In 1770 the East India Company reorganized the engineer corps of the three presidencies, composed of officers only. Native corps of sappers or pioneers were formed later, and officered principally by engineers. The officers of engineers were employed in peacetime on the public works of the country, their services when required being placed at the disposal of the military authorities. The Indian Engineers have not only distinguished themselves in the operations of war, but have left monuments of engineering skill in the irrigation works, railways, surveys, roads, bridges, public buildings and defences of the country. When Indian administration was transferred to the crown (1862) the Indian Engineers became “Royal,” so that there now exists but one corps, the Royal Engineers. This is composed of about 1000 officers and 7700 warrant and non-commissioned officers and men. Of the officers some 220 are attached to units, about 400 employed either at home or in the colonies on engineering duties in military commands, on the staff, or on special duty, and about 370 on the Indian establishment. The supreme technical control of the Royal Engineers is exercised from the War Office. See also United Kingdom; Army.

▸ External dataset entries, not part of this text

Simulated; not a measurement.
{"formula": "SrCoGa3", "space_group": "P6_3/mmc", "property": "electric field gradients and quadrupole couplings", "method": {"name": "r²SCAN", "program": "dft", "known_error": "In our tests on 74 crystals, none a known magnet or with a U, 83 quadrupole couplings lay typically 10% from the measured ones, but small ones can be far off, and in four salts with nearly degenerate d orbitals Fe's Mössbauer splittings were mostly 1.6 to 3 times too large."}, "notes": ["The gradients are for atoms at rest. Vzz is the tensor's principal value of largest size. A coupling is the size of eQVzz/h, for the isotope's tabulated quadrupole moment Q (Stone, IAEA, INDC(NDS)-0833, 2021). A site's number counts its element's sites in the structure's order.", "The gradients are those of the magnetic state, whose order, uneven filling of the orbitals or slight distortion can give a site a gradient or an asymmetry that the structure's symmetry forbids. Where it makes a site's atoms differ, the largest is given. An NQR line leaves out the hyperfine field of that order, which would split it.", "The remaining notes are on the crystal's structure and ground state.", "r²SCAN puts the magnetic metals Cr, Fe and Co too low in energy beside many of their compounds, so one that has been made can seem unstable, most of all where that element is among its competing phases."], "caution": "Some of these results are doubtful; see the notes after them.", "values": {"sites": {"Sr1": {"Vzz_1e21_V_per_m2": -2.25, "asymmetry": 0.0, "isotope": "87Sr", "quadrupole_coupling_size_MHz": 16.6, "highest_NQR_line_MHz": 2.76}, "Sr2": {"Vzz_1e21_V_per_m2": 3.81, "asymmetry": 0.0, "isotope": "87Sr", "quadrupole_coupling_size_MHz": 28.1, "highest_NQR_line_MHz": 4.69}, "Co": {"Vzz_1e21_V_per_m2": 1.68, "asymmetry": 0.0, "isotope": "59Co", "quadrupole_coupling_size_MHz": 17.1, "highest_NQR_line_MHz": 3.66}, "Ga1": {"Vzz_1e21_V_per_m2": -18.3, "asymmetry": 0.01, "Vzz_axis": "towards a neighbouring Co", "isotope": "69Ga", "quadrupole_coupling_size_MHz": 75.6, "highest_NQR_line_MHz": 37.8}, "Ga2": {"Vzz_1e21_V_per_m2": -4.65, "asymmetry": 0.61, "Vzz_axis": "at right angles to c", "isotope": "69Ga", "quadrupole_coupling_size_MHz": 19.2, "highest_NQR_line_MHz": 10.2}}}, "structure": {"cell": {"a": 6.45, "c": 10.614}, "sites": [["Sr", "2a", 0, 0, 0], ["Sr", "2c", "1/3", "2/3", 0.25], ["Co", "4f", "1/3", "2/3", 0.6209], ["Ga", "6g", 0.5, 0, 0], ["Ga", "6h", 0.8477, 0.6954, 0.25]], "relaxed_in": "r²SCAN", "starting_structure": "a calculated one from the Alexandria database"}, "ground_state": {"method": "r²SCAN", "program": "dft", "energy_above_hull_meV_per_atom": 96, "magnetic_order": "ferromagnetic", "kind_of_order_is_decided_in_this_method": false}, "notes_on_the_results": {"notes": ["By Löwdin's projections, Ga1's p orbital along the axis of Vzz holds 0.83 electrons, and the two across it 0.58 each on average; Ga2's p orbital along the axis of Vzz holds 0.74 electrons, and the two across it 0.68 each on average. These counts move charge from anions to cations, so they compare only between sites with like neighbours, and to about 0.03 electron. In our tests such counts followed large changes of a gradient, but not always those of about 10%.", "At Sr1, Sr2 and Co, a coarser mesh of k-points may change the gradient by up to a quarter, or by 0.04 × 10²¹ V/m² where it is small.", "The remaining notes are on the crystal's structure and ground state.", "The magnetic order is undecided, since the lowest states are too close to rank with confidence. DFT often gives a metal weak moments that the real one lacks, so this one's may not be real."]}, "run_times": {"this_property": ["r²SCAN single point with electric field gradients, 2 runs (20 atoms, spin-polarised): 2.4 min (320 k-points) and 2.5 min (600 k-points) on 16 vCPUs (Intel Xeon).", "r²SCAN single point (20 atoms, 320 k-points, spin-polarised): 90 s on 16 vCPUs (Intel Xeon).", "Together these used 1.7 vCPU-hours."]}}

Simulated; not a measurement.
{"formula": "C12H40As2Mn3N8S8", "space_group": "P-1", "property": "effective masses", "method": {"name": "r²SCAN+rVV10 without spin–orbit coupling or phonons, as the bare bands' conductivity masses, averaged over each edge's carriers at 300 K", "program": "The DFT code and BoltzTraP2 26.3.1", "known_error": "We have no test on magnets or on bands as narrow as its holes', whose masses depend strongly on the functional, and whose real carriers often hop as small polarons."}, "notes": ["A carrier's mass is the harmonic mean over directions.", "The distance to the next band is the least at one k-point, among the states within 0.1 eV of the edge.", "The moments are held in their order, which a real crystal may have lost at 300 K. Another order, even of nearly the same energy, can halve or double a heavy mass.", "Values are capped at 50 mₑ. A heavier mass is only rough, and the interpolation's noise can make it far too light.", "The remaining notes are on the crystal's structure and ground state.", "Without a U, the gap in r²SCAN+rVV10 of a compound with moments on an open d shell can be several times too narrow.", "r²SCAN+rVV10 can choose the wrong magnetic order, or give one to a crystal that really has none."], "caution": "Some of these results are doubtful; see the notes after them.", "values": {"electron_mass_mₑ": 1.4, "electron_masses_by_direction_mₑ": {"along a": 0.49, "at 14° from [01−1]": 12, "at 16° from [011]": 33}, "electron_mass_within_layers_mₑ": 0.95, "electron_density_of_states_mass_mₑ": 2.6, "effective_density_of_conduction_states_at_300_K_per_cm3": 1.1e+20, "distance_to_the_next_conduction_band_of_its_spin_eV": 0.25, "hole_mass_mₑ": "over 50", "hole_masses_by_direction_mₑ": {"along b": 44, "at 3° from the normal to the ab plane": "over 50", "normal to the bc plane": "over 50"}, "hole_mass_within_layers_mₑ": "over 50", "hole_density_of_states_mass_mₑ": 10, "effective_density_of_valence_states_at_300_K_per_cm3": 8.2e+20, "distance_to_the_next_valence_band_of_its_spin_eV": 0.12}, "structure": {"cell": {"a": 6.904, "b": 10.341, "c": 10.661, "alpha": 87.32, "beta": 87.09, "gamma": 87.47}, "sites": [["N", "2i", 0.1621, 0.1825, 0.9442], ["N", "2i", 0.2189, 0.7967, 0.4409], ["N", "2i", 0.2399, 0.8563, 0.0196], ["N", "2i", 0.3018, 0.7066, 0.6821], ["H", "2i", 0.0122, 0.7378, 0.1976], ["H", "2i", 0.029, 0.6609, 0.5192], ["H", "2i", 0.0734, 0.3798, 0.8994], ["H", "2i", 0.1022, 0.8412, 0.3993], ["H", "2i", 0.1161, 0.4816, 0.6789], ["H", "2i", 0.125, 0.7125, 0.9211], ["H", "2i", 0.1718, 0.6987, 0.7315], ["H", "2i", 0.2233, 0.2162, 0.0214], ["H", "2i", 0.1919, 0.5964, 0.4022], ["H", "2i", 0.2709, 0.1679, 0.8778], ["H", "2i", 0.2636, 0.5238, 0.0449], ["H", "2i", 0.2626, 0.408, 0.559], ["H", "2i", 0.305, 0.8693, 0.1019], ["H", "2i", 0.3321, 0.8018, 0.3761], ["H", "2i", 0.3442, 0.871, 0.9493], ["H", "2i", 0.3641, 0.4406, 0.7028], ["H", "2i", 0.3551, 0.6284, 0.1516], ["H", "2i", 0.4111, 0.6861, 0.7421], ["H", "2i", 0.4638, 0.6109, 0.5446], ["H", "2i", 0.4495, 0.6296, -0.0065], ["Mn", "1a", 0, 0, 0], ["Mn", "2i", 0.3081, 0.9098, 0.6014], ["C", "2i", 0.0188, 0.2819, 0.8993], ["C", "2i", 0.1666, 0.7249, 0.0174], ["C", "2i", 0.179, 0.6616, 0.4807], ["C", "2i", 0.2616, 0.4772, 0.6333], ["C", "2i", 0.3137, 0.6118, 0.5828], ["C", "2i", 0.3174, 0.6206, 0.0537], ["As", "2i", 0.247, 0.1304, 0.296], ["S", "2i", 0.0121, 0.9697, 0.7476], ["S", "2i", 0.2346, 0.325, 0.2195], ["S", "2i", 0.2984, 0.133, 0.4964], ["S", "2i", 0.4948, 0.0135, 0.2219]], "relaxed_in": "r²SCAN+rVV10", "starting_structure": "a measured one from the Crystallography Open Database"}, "ground_state": {"method": "r²SCAN+rVV10", "program": "dft", "energy_above_hull_meV_per_atom": 67, "magnetic_order": "antiferromagnetic"}, "notes_on_the_results": {"notes": ["Holes: 43.9 mₑ along b, 140 at 3° from the normal to the ab plane and 10000 normal to the bc plane, with a harmonic mean of 100. Within the layers the mass runs from 140 mₑ along c to 7300 at 2° from the normal to the bc plane, with a harmonic mean of 270. Their density-of-states mass, with all bands and valleys, is 10.2 mₑ. At the edge's own wavevector, the next band of its spin lies 0.14 eV lower. Among the states within 0.1 eV of the edge, that vertical distance falls to about 0.12 eV.", "The gap of these bands, 1.12 eV, is well under HSE06's, 2.52, so their edges may be other states than the real ones, or have other shapes.", "The magnetic cell is twice as large as the crystal's primitive cell. That folds the bands, so the next band can be the same one, brought from another wavevector."]}, "run_times": {"this_property": ["r²SCAN+rVV10 single point with band energies, 7 runs (146 atoms, 32 k-points, spin-polarised): from 2.2 min (bands at 19 k-points) to 15 min (bands at 267 k-points) on 16 vCPUs (AMD EPYC), summing to 54 min.", "BoltzTraP2, band interpolation and Boltzmann transport (146 atoms, 12 bands, 412 irreducible k-points): 3 s on 4 vCPUs (Intel Xeon).", "Together these used 14 vCPU-hours."]}}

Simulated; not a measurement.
{"formula": "CuHgPuO5", "space_group": "C2/c", "property": "orbital make-up of the electronic states", "method": {"name": "r²SCAN+U (U = 3 eV on Cu), with Löwdin's projections of the states", "program": "our DFT code", "known_error": "In our tests on eleven compounds of Cr to Ni, VASP's U, which acts on other orbitals than our DFT code's, gave the d states 1 to 9 points more of the valence edge, in one made the lowest empty state another band's, and moved the d states' centre up by up to 0.4 eV and the anion's p down by up to 0.6 in the five where those were compared, while another choice of orbitals often changes a share by 10 to 60% of itself."}, "notes": ["Our DFT code projects the states on free atoms' orbitals, made orthogonal by Löwdin's method, and our own script averages over energy, so counts and shares are approximate.", "A shell's centre is the mean energy of the middle 80% of its filled states, over all its element's atoms, and its marks are the means around their 10% and 90% points. Its count includes its share of the bonds, so a formally empty shell has one too.", "What a shell has below the lowest energy that is counted, as in the 2s bands of N, O and F, is left out, so its count can be short.", "Energies are from the valence-band top, and states are counted down to −12 eV, or −17 for Hg 5d. A shell may have gaps between its marks, so its centre is a mean and needn't be a level. Weight in a distant band can pull a mark far out, and the centre too.", "The U lowers the filled states of the shell that it acts on and raises the empty ones, so these figures depend on its size.", "In reality the 5f states of Pu are much changed by spin–orbit coupling and by correlation, which are left out, so their figures are only a rough guide.", "The shares of the highest filled and the lowest empty state are means over any states that are degenerate with them. Those within 0.3 eV can differ, since a flatter band nearby can outweigh that state.", "The rest of the states lies in shells that aren't named, such as most elements' outer s, or in no orbital, as between the atoms. Most metals' empty p shells aren't projected on, so their neighbours' counts and shares take in part of that weight.", "The d shell of Pu is wide enough to take in part of the neighbours' states, so its weight in the filled states can be too high.", "These states are calculated without spin–orbit coupling, which would split Hg 5d.", "The remaining notes are on the crystal's structure and ground state.", "A partly filled 5f shell has several states in r²SCAN, and a calculation can end in one that is up to 0.1 eV per atom above the lowest, with another gap and another ranking of the magnetic orders.", "r²SCAN puts the filled 5f levels of plutonium too high and the empty ones too low, so the real gap may be much wider than r²SCAN's, as it was by 1.5 to 2 eV in our tests of three dioxides.", "With spin–orbit coupling a gap in r²SCAN+U is usually too narrow, so it needn't be nearer the real one than the gap without.", "r²SCAN+U can choose the wrong magnetic order, or give one to a crystal that really has none."], "caution": "The crystal's structure or ground state is in some doubt; see the notes after the results.", "values": {"filled_shells": {"Cu 3d": {"electrons_per_atom": 9.2, "centre_eV": -3.96, "lower_mark_eV": -5.8, "upper_mark_eV": -1.7}, "Hg 5d": {"electrons_per_atom": 9.7, "centre_eV": -5.94, "lower_mark_eV": -7.0, "upper_mark_eV": -3.7}, "Pu 6d": {"electrons_per_atom": 1.6, "centre_eV": -4.1, "lower_mark_eV": -5.9, "upper_mark_eV": -2.2}, "Pu 5f": {"electrons_per_atom": 4.8, "centre_eV": -1.96, "lower_mark_eV": -4.1, "upper_mark_eV": -0.4}, "O 2p": {"electrons_per_atom": 4.7, "centre_eV": -3.09, "lower_mark_eV": -5.7, "upper_mark_eV": -1.2}}, "shares_within_0.3_eV_of_the_valence_band_top_percent": {"Pu 5f": 61, "O 2p": 29, "Cu 3d": 4, "Pu 6d": 1, "Hg 5d": 1, "the rest": 4}, "shares_within_0.3_eV_of_the_conduction_band_bottom_percent": {"Cu 3d": 51, "Pu 5f": 26, "O 2p": 17, "Pu 6d": 1, "the rest": 5}, "shares_of_the_highest_filled_state_percent": {"Pu 5f": 58, "O 2p": 34, "Cu 3d": 1, "Pu 6d": 1, "Hg 5d": 1, "the rest": 5}, "shares_of_the_lowest_empty_state_percent": {"Cu 3d": 47, "Pu 5f": 33, "O 2p": 12, "Pu 6d": 2, "Hg 5d": 1, "the rest": 6}, "other_spins_edge_below_the_valence_band_top_eV": 0.68, "other_spins_edge_above_the_conduction_band_bottom_eV": 0.93, "top_and_bottom_have_opposite_spins": false}, "structure": {"cell": {"a": 6.558, "b": 10.621, "c": 7.569, "beta": 113.43}, "sites": [["Cu", "4e", 0, 0.0409, 0.25], ["Hg", "4e", 0, 0.4375, 0.25], ["Pu", "4c", 0.25, 0.25, 0], ["O", "4e", 0, 0.6768, 0.25], ["O", "8f", 0.0489, 0.1721, 0.0824], ["O", "8f", 0.2503, 0.4309, 0.16]], "relaxed_in": "r²SCAN+U (U = 3 eV on Cu)", "starting_structure": "a calculated one from the Alexandria database"}, "ground_state": {"method": "r²SCAN+U", "program": "our DFT code", "energy_above_hull_meV_per_atom": 84, "magnetic_order": "ferrimagnetic"}, "notes_on_the_results": {"notes": ["The remaining notes are on the crystal's structure and ground state.", "The ground state's moments on plutonium are the spins alone, without the orbital moments that spin–orbit coupling brings. The real moments on plutonium, and their order, may be quite different, or they may vanish.", "The electrons with a U may settle in several states, and this is the lowest that a search found in this cell."]}, "run_times": {"this_property": ["Our DFT code, r²SCAN+U single point with density of states (16 atoms, 180 k-points, 968-point k-mesh for the density of states, spin-polarised): 2.9 min on 16 vCPUs (Intel Xeon)."]}}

The history of the French engineers shows a somewhat similar line of development. Originally selected officers of infantry were given brevets as engineers, and these men performed military and also civil duties for the king’s service by the aid of companies of workmen enlisted and discharged from time to time. Vauban (q.v.) was the founder of the famous corps de Génie (1690). Its members were selected officers and civilians, employed in all branches of military and naval services, and it soon achieved its European reputation as the first school of fortification and siegecraft. It received a special uniform in 1732. About 1755 it was for a time merged in the artillery. In 1766 the title of Génie was conferred upon the officers, and the same name (troupes de Génie) was given to the previously existing companies of sappers and miners in 1801.
In the United States the separate Corps of Engineers (since 1794 there had been a Corps of Artillerists and Engineers) was organized in 1802, starting with a small body stationed at West Point, which in 1838 and 1846 was gradually increased, and in 1861 given three additional companies. In 1866 they were formed into a battalion and stationed at Willets Point, N.Y. In 1901 they were reorganized in three battalions, with a total strength of 1282. The U.S. Engineer School, formerly at Willets Point, was transferred in 1901 to Washington. Until 1866 the military academy at West Point was under the supervision of the Corps of Engineers, but from that time its direction was thrown open; but the highest branch at West Point is still regarded as that of the engineers. The Corps of Engineers has done a great deal of highly important work in the United States, notably in building forts, and improving rivers and harbours for navigation.
See Maj.-Gen. R. W. Porter, Hist, of the Corps of Royal Engineers (Chatham, 1889); C. Lecomte, Les Ingénieurs militaires de la France (Paris, 1903); H. Frobenius, Geschichte der K. preuss. Ingenieur- und Pioneer-Korps (Berlin, 1906).